This is the story of three real women—one in her late 70s, one in her early 60s, and one in her late 50s—who have either achieved fame, given up fame
or are on an endless quest for it.
I recently met the woman in her late 70s, whose name is known to most of us over fifty. I’m not going to reveal her identity, however, because what I’m going to say probably wouldn’t delight her. Besides, her identity is less important than what she symbolizes.

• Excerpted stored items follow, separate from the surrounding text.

We ran EAM (force field) on B2 CuPd in Pm-3m and found that its mean atomic volume is 13.7 Å3/atom. Experimentally, it has a volume of 13.34 Å³/atom (diffraction).
When LiMnPt2Sn2 in P-4m2 is calculated with DFT (PBEsol), the mean atomic volume is 19.3 Å3/atom.
When intermetallic Ti6CrGa5 in Immm is calculated with SevenNet-0 (machine-learned potential), the mean atomic volume is 15.6 Å3/atom.
When RuVMoZr3Si3 in Pm is calculated with r2SCAN meta-GGA, the mean atomic volume is 16.4 Å3/atom.
When ZnCd2SeTe2 in I-4m2 is calculated with r2SCAN meta-GGA, the mean atomic volume is 30.8 Å3/atom.
We ran DFT-LDA on KNaMg2Bi2 in P4mm and found that its mean atomic volume is 29.7 Å3/atom.
We ran MACE-MPA-0+D3(BJ) (machine-learned potential) on BeLi2GeSe4 in I-4 and found that its mean atomic volume is 20.9 Å3/atom.
When intermetallic TaMn2Al in Fm-3m is calculated with DFT (PBEsol), the mean atomic volume is 13.0 Å3/atom.
We ran HSE06 hybrid DFT on Ga2SeTe2 in Cc and found that its mean atomic volume is 30.5 Å3/atom.
When barium strontium aluminum oxide (BaSrAl4O8) in P1 is calculated with DFT (PBEsol), the mean atomic volume is 14.3 Å3/atom.
We ran MACE-MPA-0 (machine-learned potential) on HgBa2AsP in Cmc21 and found that its mean atomic volume is 32.4 Å3/atom.
We ran r2SCAN meta-GGA on CaGe2O5 in Pbam and found that its mean atomic volume is 10.9 Å3/atom. In experiments on CaGe2O5 (P1), the volume is 11.28 Å³/atom (diffraction).
We ran SevenNet-0 (machine-learned potential) on Al4AsP3 in Pm-3m and found that its mean atomic volume is 16.9 Å3/atom.
When mercuric selenide (HgSe) in Pmmn is calculated with PET-OMat-S (machine-learned potential), the mean atomic volume is 33.8 Å3/atom. In the lab, HgSe (F-43m) shows a volume of 27.98 Å³/atom (diffraction).
When yttrium scandium nitride (Y5ScN6) in C2/m is calculated with DFT (PBEsol), the mean atomic volume is 13.8 Å3/atom.
When Cs2SCl4Br2 in I4/mmm is calculated with r2SCAN+D3(BJ)+SOC, the mean atomic volume is 30.7 Å3/atom.
When intermetallic YZr4Ru5 in P4/mmm is calculated with r2SCAN meta-GGA, the mean atomic volume is 17.8 Å3/atom.
We ran r2SCAN+D3(BJ) on ReMo4S8Se2 in Cm and found that its mean atomic volume is 18.3 Å3/atom.
When Zr4Ti2Ge3 in Amm2 is calculated with r2SCAN meta-GGA, the mean atomic volume is 19.3 Å3/atom.
When intermetallic Sr2Ag in C2/m is calculated with DFT (PBEsol), the mean atomic volume is 37.6 Å3/atom.
When sodium scandium niobium nitride (NaSc2NbN4) in Fmm2 is calculated with r2SCAN meta-GGA, the mean atomic volume is 11.6 Å3/atom.
We ran DFT (PBEsol) on Au3SbBi2 in Cmcm and found that its mean atomic volume is 24.3 Å3/atom.
When calcium pyroniobate (Ca2Nb2O7) in C2/m is calculated with MACE-MPA-0 (machine-learned potential), the mean atomic volume is 16.7 Å3/atom. Measurements on Ca2Nb2O7 (Pna21) find a volume of 12.73 Å³/atom (293 K, diffraction).
When Ca5Bi2O2 in P4/mmm is calculated with r2SCAN meta-GGA, the mean atomic volume is 24.2 Å3/atom.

calcium nitride fluoride in I41/amd; DFT-r2SCAN; net moment 0.00 μB per atom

DFT results

r2SCAN predicts that Sn4Se2STe (Cmmm, no. 65) has a softest optical mode frequency at q = 0 (negative if unstable) of -60.34 1/cm.

DD-RSH-CAM predicts that Cs3Ag3P2 (R-3m, no. 166) has a calculated lowest direct bandgap of 2.464 eV.

HSE06 predicts that CoIrGe2 (Pmn2_1, no. 31) (+1% [010] uniaxial strain) (remark: doubtful: it relaxed to a cell whose proportions differ from the given one's by over 8%) has a DOS within ~0.2 eV of EF of 0.185 states/eV per atom, a strain energy of 0.950 meV atom⁻¹ and a uniaxial stress (tension positive) of 2.357 GPa.

PBEsol gives Cd4SnTe5 (I4/mmm, no. 139) a K0 of 54 GPa.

Ti3ON (space group #161) was studied in anisotropic Eliashberg theory in r2SCAN, where its anisotropic Migdal–Eliashberg critical temperature T_c (r²SCAN, SOC-corrected where applicable) equals 8.1 K.
A (210) slab of In7Te (space group #225) was studied in r2SCAN+rVV10, where its γ_surf equals 0.44 J/m2.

This woman has enjoyed a great deal of professional and personal success throughout much of her adult life. I guess you could have even called her a “celebrity” from the 70s through the 90s. But while she has continued to do her craft, and has a great deal to offer others, her “star” doesn’t shine nearly as brightly as it once did. This is not because she’s any less talented now, but simply because the “world” in which she once circulated no longer exists. For one, the media that helped her attain fame—namely newspapers and magazines—don’t have the clout they once did. So even if she’s quoted and her photo appears in the New York Times this morning, no one much cares or thinks about it by noon. Second, she hasn’t created a powerful presence for herself on the Internet. She’s trying, but she lacks the digital marketing savvy she needs. No matter how successful she is at attracting real live audiences when she lectures, in person, that doesn’t translate to a great number of fans on her website or Facebook page.
Now, here’s the rub: This woman yearns for the good old days, when she would draw a crowd around her by just walking into a party, and the next morning her name would appear in all the papers, which only fueled her celebrity status. While chatting about the present, I sensed that her mind was focused far away from our conversation. Oh, she’s darn astute, I assure you, but seemed most “present” when she talked about the past. Part of the reason, I suppose, is that she lost her husband a number of years ago, a man with whom she enjoyed great happiness, both personally and professionally.